SELECTED EXTRACT:
In the FIGURE, the die casting machine of the horizontal cold chamber type comprises a stationary metallic mould 1 and a movable metallic mould 2 between which a die cavity 3 is formed when the both moulds 1, 2 are moved toward each other and closed together and an injection sleeve 4 attached to the stationary mould 1 and having a pouring gate 5 near the free end thereof. A plunger 6 having a tip 7 attached to the forward end thereof is slidably received in the sleeve 4 and reciprocally driven therein by a piston rod 8 of a driving device (not shown) through a coupling 9 connecting the same to the rear end of the plunger 6.
Molten metal is supplied into the sleeve 4 through the pouring gate 5 when the tip 7 is retracted beyond the pouring gate 5 and is injected into the cavity 3 for forming a die cast product by the forward movement of the tip 7 driven by the driving device.
The plunger 6 is in the form of a hollow cylinder, in which a pipe 10 is arranged, and the rear end of the pipe 10 is securely attached to the coupling 9 so that an annular passage 11 is held between the inner surface of the plunger 6 and the outer surface of the pipe 10. The forward open end of the pipe 10 is terminated within a hollow space 12 formed in the tip 7.
The inner passage 13 formed in the pipe 10 communicates with an inlet pipe 14 secured to the pipe 10 adjacent to the coupling 9, which inlet pipe 14 sealingly passes through the plunger 6 and is connected to both of a valve 15 for supplying cooling fluid or liquid such as water from a source (not shown) when opened and a valve 16 for supplying pressurized gas such as pressurized air from a source (not shown) when it is switchingly opened while the valve 15 is held closed by operation of the control means. The valves 15 and 16 may be controlled in timed relationship with the actuation of the sleeve 6.

WORK TO COMPLETE:
Use the description of the die casting machine to answer these questions.
(a) Between which two parts is the die cavity 3 formed?
(b) To what is the rear end of the pipe 10 securely attached?
(c) Which valve supplies pressurized gas when it is opened?

DATA FOR REVIEW:

- monoclinic O2Zr [P21/c, No. 14]: rigid-ion Morse (force field) energy relative to the fluorite structure -12.63 meV/atom
- AgCu2Ni [R-3m, No. 166]: PET-OMat-S (machine-learned potential) formation energy 0.12 eV per atom
- Mo2S3Se [P3m1, No. 156], -3% uniaxial strain along [0001]: PBE+D3(BJ) mean electron effective mass 0.56 electron masses
- ZrVP [Pnma], -1.5% biaxial strain in the (100) plane: r²SCAN lattice constant a 6.684 Å, lattice constant b 3.463 Å, lattice constant c 7.777 Å, density 6.389 g/cm³, mean distance to the nearest neighbour 2.496 Å, shortest distance from V to its first shell of neighbours 2.415 Å [experiment: ZrVP (Pnma): a = 6.602, b = 3.538, c = 7.908 Å (diffraction, on the paper's own axes)]
- CdMn3Te4 [P-3m1, No. 164], at 1.5 GPa: PBE volume 24.2 Å³ per atom
- As3Mg2Sn2 [R3m, No. 160], -1% biaxial strain in the (10-10) plane: PBEsol density of states within about 0.2 eV of the Fermi level 0.314 states/eV per atom
- anti-CdCl2-type Cs2O, -1.2% biaxial strain in the (0001) plane: PBE mean electron effective mass 0.45 electron masses
- GeKLi3O4 [P-1, No. 2], -1.5% biaxial strain in the (001) plane: PBE0@PBE calculated band gap 6.29 eV
- Ba3HfTi2O9 [P4/mmm], on the lattice of Ba3HfZr2O9: r²SCAN mean distance to the nearest neighbour 2.238 Å, mean distance from the Ti site to its 6 nearest neighbours 2.078 Å
- β-Cl2Mg [P-3m1, No. 164]: r2SCAN+rVV10 calculated band gap 6.33 eV [experiment: Cl2Mg (R-3m): band gap = 9.2 eV]
- C4Ta3W [C2/c, No. 15], -0.8% uniaxial strain along [100]: LDA lattice constant a 10.68 Å, lattice constant b 6.248 Å, lattice constant c 5.400 Å, density 15.15 g/cm³, mean distance to the nearest neighbour 2.181 Å, shortest distance from Ta to its first shell of neighbours 2.177 Å
- KYS2 [R-3m], +1% uniaxial strain along [11-20]: LAK (remark: doubtful) mean electron effective mass 0.59 electron masses
- Hf2ZrSi3N8 [P1], +2% biaxial strain in the (010) plane, other dimensions held: PBEsol mean distance to the nearest neighbour 1.814 Å, shortest distance from Zr to its first shell of neighbours 1.974 Å, longest distance from Zr to its first shell of neighbours 2.235 Å
- B3Ir2 [C2/m, No. 12], +0.75% uniaxial strain along [001]: PET-OMAD-S (machine-learned potential) energy relative to the unstrained cell 0.450 meV/atom, uniaxial stress, positive in tension 1.972 GPa
- AsNb2P [Pc, No. 7], -0.5% uniaxial strain along [100]: r²SCAN energy relative to the unstrained cell 0.499 meV/atom, uniaxial stress, positive in tension -1.792 GPa
- HfS4Zr [P-3m1, No. 164]: PBEsol hole mass (harmonic mean over directions) 0.630 m_e
- Pb8Se7Te [C2/m, No. 12], +2% biaxial strain in the (100) plane, other dimensions held: MACE-MPA-0 (machine-learned potential) energy relative to the unstrained cell 7.035 meV/atom, mean in-plane stress, positive in tension 1.758 GPa
- BiSScTe2, freestanding sheet, +3% biaxial strain in its plane: HSE06 (remark: doubtful: the step to a band edge, which was taken from another method's bands, may not hold here) ionization potential 6.54 eV
- FeCo2Ni [P4/mmm], +2% uniaxial strain along [100]: PET-OMat-S (machine-learned potential) energy relative to the unstrained cell 1.679 meV/atom, uniaxial stress, positive in tension 2.490 GPa
- CdCu4S8Sn2Zn [P-42m, No. 111], +0.5% biaxial strain in the (001) plane: PBEsol lattice constant a 5.479 Å, lattice constant c 10.75 Å, density 4.763 g/cm³, mean distance to the nearest neighbour 2.321 Å, shortest distance from Sn to its first shell of neighbours 2.448 Å, longest distance from Sn to its first shell of neighbours 2.448 Å
- AsIn [Pa-3, No. 205]: PET-OMat-S (machine-learned potential) volume 27.0 Å³ per atom [experiment: AsIn (F-43m): volume = 27.79 Å³/atom (diffraction)]
- Cu2InO4Sc [P-3m1, No. 164]: r²SCAN volume 13.2 Å³ per atom
- rutile SnO2 [P42/mnm], +1.6% uniaxial strain along [001]: HSE06 calculated smallest direct gap 2.716 eV [experiment: unstrained SnO2 (P42/mnm): band gap = 3.6 eV (300 K, optical)]
- Cl6Cs2PbSn [P4/m, No. 83], -3% uniaxial strain along [110]: PET-OMAD-S+D3(BJ) (machine-learned potential) energy relative to the unstrained cell 3.403 meV/atom, uniaxial stress, positive in tension -1.105 GPa
- AlN2Sc [P3m1, No. 156]: HSE06 calculated smallest direct gap 4.611 eV
- NiSi8Ti7 [Pm, No. 6]: SevenNet-l3i5 (machine-learned potential) lowest optical phonon at the zone centre (negative if imaginary) 103.6 cm⁻¹
- CsCl-type CuZr, +3% biaxial strain in the (111) plane: LDA (VWN) density of states within about 0.2 eV of the Fermi level 1.446 states/eV per atom, mean Fermi velocity 2.811 10⁵ m/s, largest spin moment on one atom 0.000 μB
- Au2CdY [Fm-3m, No. 225]: LDA density of states within about 0.2 eV of the Fermi level 0.533 states/eV per atom, mean Fermi velocity 7.300 10⁵ m/s
- Al2InN3 [P3m1, No. 156], +2% uniaxial strain along [11-20]: PET-OMat-S (machine-learned potential) (remark: without LO-TO splitting) highest zone-center phonon frequency 761 cm⁻¹
- Cd2HgS2Se [P3m1], +1.6% biaxial strain in the (0001) plane: PBE volume 28.1 Å³ per atom
- Pt: PBEsol elastic constant C44 72.42 GPa [experiment: C44 = 76.5 GPa (fcc)]
- demicheleite-(Br) (BiBrS), +2% biaxial strain in the (010) plane: r2SCAN+D4 volume 28.5 Å³ per atom [experiment: unstrained BiBrS (Pnma): volume = 26.00 Å³/atom (diffraction)]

WRITTEN SOLUTION:
(a) The die cavity 3 is formed between the stationary metallic mould 1 and the movable metallic mould 2.
(b) The rear end of the pipe 10 is securely attached to the coupling 9.
(c) The valve 16 supplies pressurized gas when it is opened.